Jess Michaels alleges Buckingham Palace covered up Andrew Mountbatten-Windsor's actions as police probe a new misconduct claim. Meanwhile, US Congress widens its Epstein inquiry, summoning Bill Gates and others.

Law & Regulation4 outlets1 languages2 min readUpd. 09:53

The legal jeopardy facing Andrew Mountbatten-Windsor deepened this week with news that British police are investigating an allegation of sexual misconduct at the Royal Ascot race meeting in 2002, adding to existing probes into suspected misconduct in public office and sexual offences. The development coincided with a public accusation from Jess Michaels, a survivor of Jeffrey Epstein, that Buckingham Palace covered up the former prince’s actions after receiving an archive of 30,000 emails in May 2020 that allegedly showed he shared confidential government information during his tenure as trade envoy. “This is what institutions do. They protect powerful men and leave the people they harmed to carry,” Ms Michaels said, arguing that the palace’s failure to act had failed his accuser Virginia Giuffre and carried wider moral consequences.

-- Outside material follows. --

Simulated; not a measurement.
{"formula": "Al7Se10", "space_group": "R32", "property": "relaxed structure and formation energy", "method": {"name": "r²SCAN+rVV10", "program": "dft"}, "notes": ["A learned potential took the relaxation's first steps, and DFT finished it. No distortion of lower symmetry was looked for, except any that an order of spins or orbitals brings, so the crystal may be unstable against one.", "The hull is built from a list of measured and predicted phases of these elements, in the same method. Most of those were relaxed by a learned potential and then loosely by DFT, which in a few left the potential's cell as it was.", "A label such as Al1 counts that element's sites, in the structure's order.", "The formation energy is relative to fcc Al and trigonal Se.", "Our list of phases has no other structure of this formula, so none was compared.", "The gap in r²SCAN+rVV10 is typically 20 to 30% too narrow, by our tests."], "structure": {"cell": {"a": 13.341, "c": 16.745}, "sites": [["Al", "6c", 0, 0, 0.0766], ["Al", "18f", 0.006, 0.5901, 0.7491], ["Al", "18f", 0.0789, 0.8846, 0.2716], ["Se", "6c", 0, 0, 0.3268], ["Se", "9d", 0.4174, 0, 0], ["Se", "9e", 0.8207, 0, 0.5], ["Se", "18f", 0.0317, 0.5664, 0.3912], ["Se", "18f", 0.0607, 0.1913, 0.1322]], "relaxed_in": "r²SCAN+rVV10", "before_relaxation": {"source": "a guess, made by putting other elements into another crystal's structure, and relaxing or resizing it with learned potentials", "space_group": "R32", "cell": {"a": 13.58, "c": 16.777}, "sites": [["Al", "6c", 0, 0, 0.0753], ["Al", "18f", 0.0104, 0.595, 0.7495], ["Al", "18f", 0.0747, 0.8818, 0.2732], ["Se", "6c", 0, 0, 0.3266], ["Se", "9d", 0.424, 0, 0], ["Se", "9e", 0.8136, 0, 0.5], ["Se", "18f", 0.0314, 0.5656, 0.3891], ["Se", "18f", 0.0651, 0.1885, 0.1332]]}}, "values": {"formation_energy_eV_per_atom": -0.971, "energy_above_hull_meV_per_atom": 6, "cohesive_energy_eV_per_atom": 4.1, "band_gap_eV": 2.55, "gap_is_direct": false, "least_direct_gap_eV": 2.56, "density_g_per_cm3": 3.78, "volume_Å3_per_atom": 25.3, "magnetic_order": "none", "dimensions_of_bonding": 3, "is_polar": false, "nearest_neighbours_Å": {"Al–Se": 2.33}, "neighbours": {"Al1": "3 Se at 2.44 Å and 1 Al at 2.57 Å [AlSe₃, with angles of 106°]", "Al2 and Al3": "4 Se at 2.33 to 2.45 Å [AlSe₄ tetrahedron, angles 95 to 123°]", "Se1, Se4 and Se5": "3 Al at 2.41 to 2.45 Å", "Se2 and Se3": "2 Al at 2.33 to 2.34 Å (94 to 110° apart)"}, "lowest_mixture_of_other_formulas": [{"formula": "Al2Se3", "space_group": "Pnma", "share_of_atoms": 0.98, "formation_energy_eV_per_atom": -0.996, "structure_is_by_analogy": true}, {"formula": "Al", "share_of_atoms": 0.02}], "energy_above_that_mixture_meV_per_atom": 6}, "notes_on_the_results": {"notes": ["Through its 3 Se, Al1 shares corners with 6 Al (Al–Se–Al 109°). Through its 4 Se, Al2 shares an edge with 1 Al, and corners with 5 Al (Al–Se–Al 94 to 109°). Through its 4 Se, Al3 shares corners with 7 Al (Al–Se–Al 95 to 110°).", "The Al₂Se₃ in the mixture lies 5 meV per atom below a measured form, which is in space group Cc (COD 2310488).", "The relaxed crystal is itself among the listed phases, one built by analogy with a form of Al₇Te₁₀.", "No moments survive from a start with parallel spins.", "The band gap is indirect, from a point near k = (0, 0.04, 0.95) to a point near k = (0.05, 0, 0.76). At their nearest, the two edges' k-points lie 0.08 Å⁻¹ apart. The least direct gap lies at a point near k = (0, 0, 0.8). Here k is in the reciprocal axes of the conventional cell."], "on_the_method": {"known_error": "On compounds with a large volume per atom in our tests, it missed measured formation enthalpies by 0.06 eV per atom and volumes by 1.7% on average. Its competing phases and elements may have used any of our builds. Put on one zero, their energies agreed within 0.13 meV per atom in nine of ten, but about one magnetic run in fifty ended in another state."}}, "run_times": {"relaxation_and_ground_state": ["The learned potential PET-MAD, first guess at the structure, which DFT may not use (34 atoms): 12 s on 4 vCPUs (AMD EPYC).", "r²SCAN+rVV10 single point, 2 runs (34 atoms): 24 s (54 k-points) and 28 s (3×3×3 k-mesh, spin-polarised) on 16 vCPUs (AMD EPYC).", "r²SCAN+rVV10 relaxation (34 atoms, 3×3×3 k-mesh, 7 steps): 19 s on 16 vCPUs (AMD EPYC).", "r²SCAN+rVV10 single point with band energies, 3 runs (34 atoms, 3×3×3 k-mesh): from 45 s (bands at 26 k-points) to 75 s (bands at 53 k-points) on 16 vCPUs (AMD EPYC), summing to 3.1 min.", "Together these used 70 vCPU-minutes."]}}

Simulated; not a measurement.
{"formula": "Ba2Pd6CuSb", "space_group": "C2/m", "property": "orbital make-up of the electronic states", "method": {"name": "r²SCAN, with Löwdin's projections of the states", "program": "our DFT code", "known_error": "In our tests on 61 crystals, our DFT code and VASP agreed within 0.05 eV on a centre and 1 point on a share nine times in ten, but another choice of orbitals often changes a share by 10 to 60% of itself, and typically moves a centre by 0.1 eV, or by 0.3 for an early metal's d and 0.7 for a metal's p."}, "notes": ["Our DFT code projects the states on free atoms' orbitals, made orthogonal by Löwdin's method, and our own script averages over energy, so counts and shares are approximate.", "A shell's centre is the mean energy of the middle 80% of its filled states, over all its element's atoms, and its marks are the means around their 10% and 90% points. Its count includes its share of the bonds, so a formally empty shell has one too.", "Energies are from the Fermi level, and states are counted down to −12 eV, or −17 for Ba 5p, Sb 5s and Sb 5p. A shell may have gaps between its marks, so its centre is a mean and needn't be a level. Weight in a distant band can pull a mark far out, and the centre too.", "Densities of states are of both spins, and are converged to about 5%, except beside narrow peaks and in dips. Those at the Fermi level are averaged over about 0.1 eV, so beside a steep edge they take in its tail.", "The rest of the states lies in shells that aren't named, such as most elements' outer s, or in no orbital, as between the atoms. Most metals' empty p shells aren't projected on, so their neighbours' counts and shares take in part of that weight.", "The empty d shell of Ba is projected on for the shares, and not for the counts.", "The d shell of Ba is wide enough to take in part of the neighbours' states, so its weight at the Fermi level can be too high.", "These states are calculated without spin–orbit coupling, which would split Ba 5p and Sb 5p."], "structure": {"cell": {"a": 12.544, "b": 5.665, "c": 8.582, "beta": 132.5}, "sites": [["Ba", "4i", 0.2638, 0, 0.7198], ["Pd", "4i", 0.2452, 0, 0.1038], ["Pd", "8j", 0.0199, 0.2396, 0.7676], ["Cu", "2a", 0, 0, 0], ["Sb", "2d", 0, 0.5, 0.5]], "relaxed_in": "r²SCAN", "starting_structure": "a calculated one from the Alexandria database"}, "values": {"filled_shells": {"Ba 5p": {"electrons_per_atom": 6.0, "centre_eV": -13.37, "lower_mark_eV": -13.5, "upper_mark_eV": -13.0}, "Pd 4d": {"electrons_per_atom": 9.5, "centre_eV": -2.58, "lower_mark_eV": -4.1, "upper_mark_eV": -1.2}, "Cu 3d": {"electrons_per_atom": 9.8, "centre_eV": -2.31, "lower_mark_eV": -3.6, "upper_mark_eV": -1.3}, "Sb 5s": {"electrons_per_atom": 1.6, "centre_eV": -10.11, "lower_mark_eV": -10.5, "upper_mark_eV": -4.6}, "Sb 5p": {"electrons_per_atom": 3.5, "centre_eV": -3.61, "lower_mark_eV": -5.8, "upper_mark_eV": -0.7}}, "states_at_the_fermi_level_per_eV_per_atom": 0.34, "mean_states_per_eV_per_atom_in_ranges_from_the_fermi_level": {"−1.5 to 0 eV": 0.89, "−0.3 to 0 eV": 0.38, "0 to 0.3 eV": 0.4, "0 to 1.5 eV": 0.35}, "shares_at_the_fermi_level_percent": {"Pd 4d": 37, "Sb 5p": 19, "Ba 5d": 10, "Cu 3d": 4, "Sb 5s": 1, "the rest": 29}, "states_at_the_fermi_level_per_eV_per_atom_of_its_element": {"Ba 5d": 0.17, "Pd 4d": 0.21, "Cu 3d": 0.14, "Sb 5s": 0.033, "Sb 5p": 0.65}}, "ground_state": {"method": "r²SCAN", "program": "our DFT code", "energy_above_hull_meV_per_atom": 75, "magnetic_order": "none"}, "notes_on_the_results": {"notes": ["Within 1.5 eV of the Fermi level the density of states, per eV and atom and averaged over about 0.1 eV, is highest (2.66) at the lower end of that range. Within 1.5 eV of the Fermi level it is lowest (0.25) at +0.60 eV."]}, "run_times": {"this_property": ["Our DFT code, r²SCAN single point with density of states, 2 runs (10 atoms, 8×8×8 k-mesh, 14×14×14 k-mesh for the density of states): 2.1 to 2.8 min each on 16 vCPUs (Intel Xeon).", "Of these, the runs added for the analysis of the shells (methods run: r²SCAN) used 34 vCPU-minutes.", "Of these, the runs added for the analysis of the Fermi level (methods run: r²SCAN) used 45 vCPU-minutes.", "A calculation may also rest on runs that weren't added for it."]}}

Viewed from Washington, the Epstein scandal is belatedly prompting a similar reckoning, albeit with notably softer consequences thus far. The US Congress, under mounting public pressure and persistent calls from alleged victims, has launched fresh hearings that have already drawn testimony from former President Bill Clinton and former Secretary of State Hillary Clinton. Republican figures such as former Attorney General Pam Bondi and Commerce Secretary Howard Lutnick have also been subpoenaed. Now, lawmakers plan to question Bill Gates, the Microsoft co-founder whose once-sterling philanthropic reputation has been tarnished by his links to Epstein—links that recently led to his exclusion from Microsoft’s annual CEO summit and a notable absence from the Berkshire Hathaway shareholders’ meeting.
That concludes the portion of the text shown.